The 14.8/.9v likely only lasts for a short while after engine starting. Once warmed up it likely drops to under 14, as a continuous 14.9v always, would overcharge the original engine battery.
Most people's solenoids come on with the key to on, and off during actual engine cranking, then back on after starting. This is not any significant issue for the batteries, but the solenoid develops 2x as many connection disconnection cycles and will wear out faster. Also the solenoid allowing house battery to contribute current to starter motor will wear out contacts faster.
Ideally the solenoid would only be triggered after the engine started, but it is not always easy to find a circuit which becomes live only after engine starting to use to trigger the solenoid. Enter the illuminated manual switch on the trigger circuit so the driver has more control over when the batteries are paralleled.
Usually when Solenoids fail, the contacts fuse together leading to no battery isolation with engine off.
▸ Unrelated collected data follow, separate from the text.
Relaxed crystal structures

BaSrNi4V4O16 (I-4c2), relaxed in r2SCAN+U:
{"group": "I-4c2", "cell": {"a": 12.274, "c": 8.327}, "sites": [["Ba", "4b", 0, 0, 0], ["Sr", "4c", 0, 0.5, 0.25], ["Ni", "8e", 0.169, 0.169, 0.25], ["Ni", "8h", 0.168, 0.668, 0], ["V", "16i", 0.0798, 0.2524, 0.8744], ["O", "16i", 0.0023, 0.342, 0.472], ["O", "16i", 0.0029, 0.1645, 0.2748], ["O", "16i", 0.1592, 0.327, 0.7415], ["O", "16i", 0.1591, 0.1766, 0.0068]]}

Ba2Sr2Ni8V7SiO32 (P1), relaxed in r2SCAN+U:
{"group": "P1", "cell": {"a": 8.298, "b": 9.571, "c": 9.583, "alpha": 78.31, "beta": 115.63, "gamma": 115.58}, "sites": [["Ba", "1a", 0.0032, 0.0034, 0.002], ["Ba", "1a", 0.5078, 0.0004, 0.0021], ["Sr", "1a", 0.7743, 0.4991, 0.5014], ["Sr", "1a", 0.2737, 0.4985, 0.4929], ["Ni", "1a", 0.4144, 0.3384, 0.0029], ["Ni", "1a", 0.5805, 0.0022, 0.6618], ["Ni", "1a", 0.0822, 0.6576, 0.004], ["Ni", "1a", 0.919, 0.0027, 0.3344], ["Ni", "1a", 0.6678, 0.8349, 0.5017], ["Ni", "1a", 0.8345, 0.4926, 0.1637], ["Ni", "1a", 0.3256, 0.1662, 0.4928], ["Ni", "1a", 0.1683, 0.5, 0.8412], ["Si", "1a", 0.1179, 0.3249, 0.1683], ["V", "1a", 0.0454, 0.1787, 0.6644], ["V", "1a", 0.6237, 0.6704, 0.8333], ["V", "1a", 0.202, 0.821, 0.3351], ["V", "1a", 0.6186, 0.1661, 0.3298], ["V", "1a", 0.5458, 0.6625, 0.1783], ["V", "1a", 0.1244, 0.8351, 0.6695], ["V", "1a", 0.7009, 0.3357, 0.8223], ["O", "1a", 0.8086, 0.3338, 0.3362], ["O", "1a", 0.5212, 0.3445, 0.6478], ["O", "1a", 0.1399, 0.6662, 0.6668], ["O", "1a", 0.5318, 0.6519, 0.3534], ["O", "1a", 0.3019, 0.33, 0.335], ["O", "1a", 0.0255, 0.6458, 0.3447], ["O", "1a", 0.6379, 0.6652, 0.6637], ["O", "1a", 0.0303, 0.3518, 0.6554], ["O", "1a", 0.4329, 0.1616, 0.1584], ["O", "1a", 0.721, 0.1656, 0.8279], ["O", "1a", 0.1134, 0.8377, 0.8412], ["O", "1a", 0.7289, 0.8335, 0.173], ["O", "1a", 0.9376, 0.1603, 0.1642], ["O", "1a", 0.2226, 0.8273, 0.1658], ["O", "1a", 0.612, 0.8429, 0.8367], ["O", "1a", 0.2264, 0.1728, 0.835], ["O", "1a", 0.0699, 0.4748, 0.1666], ["O", "1a", 0.0993, 0.1694, 0.5085], ["O", "1a", 0.4154, 0.5157, 0.8368], ["O", "1a", 0.4172, 0.8306, 0.4887], ["O", "1a", 0.5604, 0.1673, 0.4841], ["O", "1a", 0.6024, 0.5103, 0.1717], ["O", "1a", 0.9152, 0.8368, 0.5131], ["O", "1a", 0.914, 0.4895, 0.8274], ["O", "1a", 0.1776, 0.3355, 0.0228], ["O", "1a", 0.8345, 0.023, 0.6614], ["O", "1a", 0.8323, 0.6636, 0.9878], ["O", "1a", 0.1493, 0.9788, 0.336], ["O", "1a", 0.6785, 0.0114, 0.3349], ["O", "1a", 0.338, 0.6651, 0.0217], ["O", "1a", 0.3313, 0.9945, 0.6593], ["O", "1a", 0.6472, 0.3355, 0.9787]]}

Ba2Sr2Ni8V8O31F (P1), relaxed in r2SCAN+U:
{"group": "P1", "cell": {"a": 8.32, "b": 9.652, "c": 9.638, "alpha": 79.85, "beta": 115.51, "gamma": 115.66}, "sites": [["Ba", "1a", -0.0038, 0.0012, -0.0031], ["Ba", "1a", 0.4978, -0.0001, 0.0007], ["Sr", "1a", 0.7212, 0.4991, 0.5005], ["Sr", "1a", 0.2306, 0.5029, 0.511], ["Ni", "1a", 0.4159, 0.3351, 0.0036], ["Ni", "1a", 0.5819, 0.0001, 0.662], ["Ni", "1a", 0.078, 0.6697, -0.01], ["Ni", "1a", 0.9189, -0.0017, 0.3376], ["Ni", "1a", 0.6676, 0.8369, 0.4991], ["Ni", "1a", 0.825, 0.5047, 0.1631], ["Ni", "1a", 0.3352, 0.164, 0.5043], ["Ni", "1a", 0.1651, 0.4931, 0.842], ["V", "1a", 0.1368, 0.3199, 0.1872], ["V", "1a", 0.0484, 0.1671, 0.6711], ["V", "1a", 0.6198, 0.6661, 0.8246], ["V", "1a", 0.2095, 0.8319, 0.3271], ["V", "1a", 0.6352, 0.1785, 0.3361], ["V", "1a", 0.5409, 0.6695, 0.1696], ["V", "1a", 0.1192, 0.8223, 0.6622], ["V", "1a", 0.7076, 0.3294, 0.8343], ["O", "1a", 0.8227, 0.3518, 0.3416], ["O", "1a", 0.5242, 0.3341, 0.6666], ["O", "1a", 0.1233, 0.6488, 0.6559], ["O", "1a", 0.5221, 0.6663, 0.3382], ["O", "1a", 0.3333, 0.348, 0.3599], ["O", "1a", 0.0291, 0.6605, 0.3322], ["O", "1a", 0.6241, 0.6567, 0.6512], ["O", "1a", 0.0306, 0.336, 0.6665], ["O", "1a", 0.4449, 0.1703, 0.1678], ["O", "1a", 0.722, 0.1588, 0.8357], ["O", "1a", 0.1057, 0.8321, 0.8309], ["O", "1a", 0.7253, 0.838, 0.1653], ["O", "1a", 0.9348, 0.1542, 0.167], ["O", "1a", 0.2243, 0.8372, 0.1552], ["O", "1a", 0.607, 0.8357, 0.8295], ["O", "1a", 0.2317, 0.163, 0.8411], ["F", "1a", 0.0725, 0.4946, 0.1637], ["O", "1a", 0.0996, 0.164, 0.5155], ["O", "1a", 0.4142, 0.5139, 0.8319], ["O", "1a", 0.4188, 0.8358, 0.4835], ["O", "1a", 0.575, 0.1718, 0.4897], ["O", "1a", 0.5955, 0.5147, 0.1699], ["O", "1a", 0.9115, 0.8283, 0.5098], ["O", "1a", 0.9167, 0.4856, 0.8357], ["O", "1a", 0.1846, 0.337, 0.0163], ["O", "1a", 0.8343, 0.0131, 0.6662], ["O", "1a", 0.8284, 0.6637, 0.9815], ["O", "1a", 0.1553, 0.9846, 0.3342], ["O", "1a", 0.6873, 0.0218, 0.3384], ["O", "1a", 0.3295, 0.6658, 0.0143], ["O", "1a", 0.3279, 0.9781, 0.6607], ["O", "1a", 0.6576, 0.3367, 0.9905]]}

Ba2Sr2Ni7GaV8O32 (P1), relaxed in r2SCAN+U:
{"group": "P1", "cell": {"a": 8.31, "b": 9.617, "c": 9.61, "alpha": 79.46, "beta": 115.56, "gamma": 115.4}, "sites": [["Ba", "1a", -0.0039, -0.001, 0.0016], ["Ba", "1a", 0.496, -0.0012, -0.0005], ["Sr", "1a", 0.7329, 0.5024, 0.5081], ["Sr", "1a", 0.2451, 0.4997, 0.5122], ["Ni", "1a", 0.4158, 0.3404, -0.0043], ["Ni", "1a", 0.5826, -0.0027, 0.6676], ["Ni", "1a", 0.0814, 0.6644, -0.0012], ["Ni", "1a", 0.9189, 0.0009, 0.3404], ["Ni", "1a", 0.6651, 0.8322, 0.5022], ["Ga", "1a", 0.8323, 0.5055, 0.1626], ["Ni", "1a", 0.3325, 0.163, 0.5028], ["Ni", "1a", 0.1677, 0.5004, 0.8331], ["V", "1a", 0.1292, 0.3341, 0.1778], ["V", "1a", 0.0432, 0.1686, 0.67], ["V", "1a", 0.6225, 0.6693, 0.8235], ["V", "1a", 0.2076, 0.8294, 0.3312], ["V", "1a", 0.6292, 0.1779, 0.3326], ["V", "1a", 0.5465, 0.6704, 0.169], ["V", "1a", 0.12, 0.8258, 0.6658], ["V", "1a", 0.7079, 0.3311, 0.8333], ["O", "1a", 0.8158, 0.3531, 0.333], ["O", "1a", 0.5232, 0.3323, 0.6642], ["O", "1a", 0.1247, 0.653, 0.6555], ["O", "1a", 0.526, 0.6634, 0.3373], ["O", "1a", 0.317, 0.3438, 0.3502], ["O", "1a", 0.022, 0.6566, 0.3324], ["O", "1a", 0.6254, 0.6495, 0.6469], ["O", "1a", 0.0225, 0.338, 0.6616], ["O", "1a", 0.4398, 0.1698, 0.1645], ["O", "1a", 0.7262, 0.1614, 0.8386], ["O", "1a", 0.1066, 0.8308, 0.836], ["O", "1a", 0.729, 0.8411, 0.1687], ["O", "1a", 0.9434, 0.1641, 0.1726], ["O", "1a", 0.2289, 0.8367, 0.1626], ["O", "1a", 0.6118, 0.8416, 0.8399], ["O", "1a", 0.2261, 0.1645, 0.8411], ["O", "1a", 0.0627, 0.4875, 0.1682], ["O", "1a", 0.0988, 0.166, 0.5159], ["O", "1a", 0.4087, 0.5084, 0.8306], ["O", "1a", 0.4155, 0.8314, 0.4874], ["O", "1a", 0.5712, 0.171, 0.4872], ["O", "1a", 0.6044, 0.5149, 0.1672], ["O", "1a", 0.9128, 0.832, 0.5122], ["O", "1a", 0.9158, 0.4847, 0.8316], ["O", "1a", 0.1844, 0.3376, 0.0231], ["O", "1a", 0.8327, 0.0131, 0.6664], ["O", "1a", 0.8354, 0.6567, 0.9954], ["O", "1a", 0.1536, 0.9834, 0.3364], ["O", "1a", 0.6844, 0.022, 0.3375], ["O", "1a", 0.3344, 0.6662, 0.0153], ["O", "1a", 0.329, 0.9809, 0.6646], ["O", "1a", 0.6596, 0.3384, 0.9929]]}

Ba2Sr2Ni8CrV7O32 (P1), relaxed in r2SCAN+U:
{"group": "P1", "cell": {"a": 8.332, "b": 9.611, "c": 9.609, "alpha": 78.69, "beta": 115.7, "gamma": 115.7}, "sites": [["Ba", "1a", 0.0036, 0.0005, -0.0004], ["Ba", "1a", 0.5025, -0.0005, -0.0008], ["Sr", "1a", 0.768, 0.5003, 0.4999], ["Sr", "1a", 0.2672, 0.5002, 0.4979], ["Ni", "1a", 0.4185, 0.3375, -0.0005], ["Ni", "1a", 0.5805, 0.0007, 0.6615], ["Ni", "1a", 0.081, 0.6596, 0.0028], ["Ni", "1a", 0.9191, 0.0013, 0.3368], ["Ni", "1a", 0.6693, 0.8366, 0.5014], ["Ni", "1a", 0.8312, 0.4978, 0.1642], ["Ni", "1a", 0.3305, 0.1648, 0.4963], ["Ni", "1a", 0.169, 0.5, 0.8383], ["Cr", "1a", 0.123, 0.3284, 0.1702], ["V", "1a", 0.0453, 0.1766, 0.6646], ["V", "1a", 0.6235, 0.6697, 0.8313], ["V", "1a", 0.203, 0.824, 0.3347], ["V", "1a", 0.6221, 0.1689, 0.3295], ["V", "1a", 0.5456, 0.6655, 0.1765], ["V", "1a", 0.1232, 0.8305, 0.6707], ["V", "1a", 0.703, 0.3343, 0.8234], ["O", "1a", 0.8099, 0.3389, 0.3359], ["O", "1a", 0.5253, 0.3442, 0.6495], ["O", "1a", 0.1349, 0.6604, 0.6652], ["O", "1a", 0.5317, 0.6573, 0.3497], ["O", "1a", 0.315, 0.3382, 0.3358], ["O", "1a", 0.0243, 0.6507, 0.3436], ["O", "1a", 0.6353, 0.6643, 0.6612], ["O", "1a", 0.0306, 0.3492, 0.657], ["O", "1a", 0.4349, 0.1638, 0.158], ["O", "1a", 0.7209, 0.1642, 0.8286], ["O", "1a", 0.112, 0.8349, 0.8422], ["O", "1a", 0.7277, 0.8361, 0.1698], ["O", "1a", 0.9318, 0.1612, 0.1611], ["O", "1a", 0.2216, 0.8287, 0.1649], ["O", "1a", 0.6124, 0.8412, 0.8357], ["O", "1a", 0.2279, 0.1706, 0.8349], ["O", "1a", 0.0687, 0.4821, 0.1713], ["O", "1a", 0.099, 0.1715, 0.5103], ["O", "1a", 0.4153, 0.5147, 0.8343], ["O", "1a", 0.4171, 0.8309, 0.4878], ["O", "1a", 0.5661, 0.1663, 0.4842], ["O", "1a", 0.5987, 0.5118, 0.1692], ["O", "1a", 0.9158, 0.834, 0.5152], ["O", "1a", 0.9179, 0.4872, 0.8325], ["O", "1a", 0.1798, 0.3314, 0.0164], ["O", "1a", 0.8347, 0.0207, 0.6627], ["O", "1a", 0.8316, 0.6641, 0.9863], ["O", "1a", 0.1508, 0.9808, 0.3353], ["O", "1a", 0.6811, 0.0145, 0.3344], ["O", "1a", 0.3342, 0.6621, 0.021], ["O", "1a", 0.3309, 0.9855, 0.6649], ["O", "1a", 0.651, 0.3364, 0.9799]]}

Ba2Sr2Ni8V7MoO32 (P1), relaxed in r2SCAN+U:
{"group": "P1", "cell": {"a": 8.366, "b": 9.655, "c": 9.65, "alpha": 79.28, "beta": 115.72, "gamma": 115.88}, "sites": [["Ba", "1a", -0.0112, -0.0026, -0.0056], ["Ba", "1a", 0.492, 0.0008, 0.001], ["Sr", "1a", 0.7246, 0.5023, 0.5002], ["Sr", "1a", 0.2243, 0.5111, 0.5049], ["Ni", "1a", 0.421, 0.337, -0.002], ["Ni", "1a", 0.5783, -0.0008, 0.6609], ["Ni", "1a", 0.0797, 0.6632, 0.0026], ["Ni", "1a", 0.918, 0.0038, 0.336], ["Ni", "1a", 0.6661, 0.8393, 0.4977], ["Ni", "1a", 0.8293, 0.5063, 0.1662], ["Ni", "1a", 0.3343, 0.1677, 0.5037], ["Ni", "1a", 0.1667, 0.4971, 0.8374], ["Mo", "1a", 0.1347, 0.3385, 0.1783], ["V", "1a", 0.0469, 0.1695, 0.6687], ["V", "1a", 0.6184, 0.6647, 0.8219], ["V", "1a", 0.2052, 0.8373, 0.3284], ["V", "1a", 0.6316, 0.1793, 0.3363], ["V", "1a", 0.5476, 0.6737, 0.168], ["V", "1a", 0.1177, 0.8234, 0.6652], ["V", "1a", 0.7082, 0.3282, 0.8342], ["O", "1a", 0.8177, 0.3542, 0.3462], ["O", "1a", 0.5291, 0.3365, 0.6655], ["O", "1a", 0.1201, 0.6491, 0.656], ["O", "1a", 0.531, 0.67, 0.3371], ["O", "1a", 0.3397, 0.3527, 0.3599], ["O", "1a", 0.0203, 0.6706, 0.3347], ["O", "1a", 0.6233, 0.6576, 0.6487], ["O", "1a", 0.0296, 0.3381, 0.6661], ["O", "1a", 0.4442, 0.1733, 0.1662], ["O", "1a", 0.7202, 0.1563, 0.8362], ["O", "1a", 0.1058, 0.8282, 0.8352], ["O", "1a", 0.7282, 0.8448, 0.1611], ["O", "1a", 0.9259, 0.1609, 0.1637], ["O", "1a", 0.2194, 0.8397, 0.1573], ["O", "1a", 0.604, 0.8334, 0.8265], ["O", "1a", 0.2293, 0.1628, 0.8386], ["O", "1a", 0.0722, 0.4994, 0.1806], ["O", "1a", 0.0993, 0.1707, 0.5126], ["O", "1a", 0.4118, 0.5119, 0.8291], ["O", "1a", 0.4141, 0.8346, 0.4825], ["O", "1a", 0.5696, 0.169, 0.4889], ["O", "1a", 0.5953, 0.5167, 0.1646], ["O", "1a", 0.9132, 0.834, 0.5131], ["O", "1a", 0.9219, 0.4819, 0.8428], ["O", "1a", 0.1858, 0.331, 0.0121], ["O", "1a", 0.8328, 0.0157, 0.6644], ["O", "1a", 0.826, 0.6639, 0.9786], ["O", "1a", 0.1547, 0.9932, 0.3325], ["O", "1a", 0.6858, 0.024, 0.3376], ["O", "1a", 0.3304, 0.6627, 0.0168], ["O", "1a", 0.326, 0.9783, 0.6625], ["O", "1a", 0.6567, 0.3353, 0.9887]]}

Ba2Sr2BiNi8V7O32 (P1), relaxed in r2SCAN+U:
{"group": "P1", "cell": {"a": 8.354, "b": 9.701, "c": 9.704, "alpha": 79.8, "beta": 115.57, "gamma": 115.77}, "sites": [["Ba", "1a", -0.0107, -0.0051, -0.0074], ["Ba", "1a", 0.4967, 0.0013, 0.0028], ["Sr", "1a", 0.7219, 0.5027, 0.5025], ["Sr", "1a", 0.2239, 0.5142, 0.5051], ["Ni", "1a", 0.4221, 0.3363, -0.0045], ["Ni", "1a", 0.5794, -0.0008, 0.6611], ["Ni", "1a", 0.0805, 0.6672, 0.0005], ["Ni", "1a", 0.9165, -0.001, 0.3382], ["Ni", "1a", 0.6649, 0.8387, 0.4974], ["Ni", "1a", 0.8282, 0.5071, 0.1665], ["Ni", "1a", 0.3352, 0.1646, 0.5089], ["Ni", "1a", 0.166, 0.499, 0.8323], ["Bi", "1a", 0.1369, 0.34, 0.1768], ["V", "1a", 0.0471, 0.1687, 0.6688], ["V", "1a", 0.6184, 0.6656, 0.82], ["V", "1a", 0.2048, 0.8376, 0.3281], ["V", "1a", 0.6316, 0.1798, 0.3363], ["V", "1a", 0.5463, 0.6719, 0.1673], ["V", "1a", 0.1181, 0.8237, 0.6653], ["V", "1a", 0.7108, 0.3281, 0.8361], ["O", "1a", 0.8178, 0.3541, 0.345], ["O", "1a", 0.5303, 0.3344, 0.6704], ["O", "1a", 0.1196, 0.6498, 0.6553], ["O", "1a", 0.5307, 0.67, 0.3354], ["O", "1a", 0.3468, 0.3565, 0.3842], ["O", "1a", 0.0172, 0.6735, 0.3336], ["O", "1a", 0.6234, 0.6579, 0.6473], ["O", "1a", 0.0316, 0.3383, 0.6625], ["O", "1a", 0.4442, 0.1751, 0.1669], ["O", "1a", 0.7215, 0.157, 0.836], ["O", "1a", 0.107, 0.8287, 0.8347], ["O", "1a", 0.728, 0.8406, 0.1618], ["O", "1a", 0.913, 0.1417, 0.1621], ["O", "1a", 0.219, 0.8427, 0.1572], ["O", "1a", 0.6038, 0.8335, 0.825], ["O", "1a", 0.2316, 0.1623, 0.8361], ["O", "1a", 0.0787, 0.5192, 0.1821], ["O", "1a", 0.0956, 0.1622, 0.5144], ["O", "1a", 0.4129, 0.5133, 0.827], ["O", "1a", 0.413, 0.834, 0.4818], ["O", "1a", 0.5709, 0.1694, 0.489], ["O", "1a", 0.5901, 0.5134, 0.1631], ["O", "1a", 0.9127, 0.8327, 0.5144], ["O", "1a", 0.9236, 0.4825, 0.8435], ["O", "1a", 0.1781, 0.3276, -0.01], ["O", "1a", 0.8328, 0.0156, 0.6648], ["O", "1a", 0.8246, 0.6648, 0.9764], ["O", "1a", 0.1574, 0.9929, 0.3365], ["O", "1a", 0.6836, 0.0236, 0.3381], ["O", "1a", 0.3294, 0.6615, 0.0162], ["O", "1a", 0.3269, 0.9773, 0.6631], ["O", "1a", 0.661, 0.3355, 0.9912]]}

Ba2Sr2Ni8V7MoO32 (C2), relaxed in r2SCAN+U:
{"group": "C2", "cell": {"a": 14.842, "b": 12.319, "c": 8.315, "beta": 123.84}, "sites": [["Ba", "4c", 0.2491, 0, 0.8765], ["Sr", "4c", 0.24, 0.9986, 0.3717], ["Ni", "4c", 0.0814, 0.1681, 0.4561], ["Ni", "4c", 0.0817, 0.8296, 0.9573], ["Ni", "4c", 0.0829, 0.3319, 0.2061], ["Ni", "4c", 0.085, 0.6698, 0.7086], ["V", "2a", 0, 0.0778, 0], ["V", "2a", 0, 0.58, 0], ["V", "2b", 0, 0.919, 0.5], ["V", "4c", 0.1689, 0.25, 0.919], ["V", "4c", 0.1704, 0.748, 0.4215], ["Mo", "2b", 0, 0.4256, 0.5], ["O", "4c", 0.0742, 0.1573, 0.2059], ["O", "4c", 0.0763, 0.6589, 0.9439], ["O", "4c", 0.0756, 0.8402, 0.7079], ["O", "4c", 0.078, 0.3359, 0.4408], ["O", "4c", 0.0862, 0.001, 0.4826], ["O", "4c", 0.0858, 0.4979, 0.189], ["O", "4c", 0.0892, 0.327, 0.9695], ["O", "4c", 0.0887, 0.6744, 0.4705], ["O", "4c", 0.0903, 0.1742, 0.7082], ["O", "4c", 0.0906, 0.995, 0.996], ["O", "4c", 0.0915, 0.8228, 0.2094], ["O", "4c", 0.1039, 0.5048, 0.7022], ["O", "4c", 0.2468, 0.1573, 0.5896], ["O", "4c", 0.2473, 0.8344, 0.1004], ["O", "4c", 0.2488, 0.339, 0.4013], ["O", "4c", 0.2496, 0.1649, 0.1049]]}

This is not so obvious to the driver who does not have a individual voltmeter on each battery. With a failed solenoid whose contacts have fused together, both batteries voltage will always read the same or very close, even when the house battery with a properly functioning solenoid is well depleted and should read lower when measured at battery terminals.
A failed solenoid usually means the engine battery gets inadvertently cycled with house loads and the problem only becomes obvious once the starter battery AND the house battery together, fail to start the vehicle, and this is usually at the end of the life of both batteries. This can take quite a while after the initial solenoid failure, and usually both engine and house batteries, in addition to solenoid, need to be replaced.
As the starter and house batteries will have different resistance and resting voltages, one battery will always feed the other when no charging sources are present, leading to the premature demise of both.
The solenoid might make the same exact noises when the contacts fuse together, or similar enough thae one's ears might not detect a difference in operation, so the wise user occassionally ensures there is actually isolation with engine off. House loads should not affect engine battery voltage with engine off. A properly isolated Engine battery voltage should always be 12.6v or higher, while it is expected that a 50% depleted house battery would be around 12.2v, so a voltmeter on both batteries regularly observed should easily indicate solenoid failure and prevent solenoid failure from taking out engine starting battery from unnecessary cycling of it.
Solenoid failure is not something to freak out about, just something to be aware of, and it is why i recommend people spend the bucks for the higher amp rated solenoiids with the silver tungsten contacts as the initial higher expense will likely be cheaper in the long run, compared to a 15$ 90 amp continuous duty budget solenoid whose contacts fuse together and eventually takes out both batteries and likely requires a jumpstart at some point before replacing both sets of batteries, and the solenoid.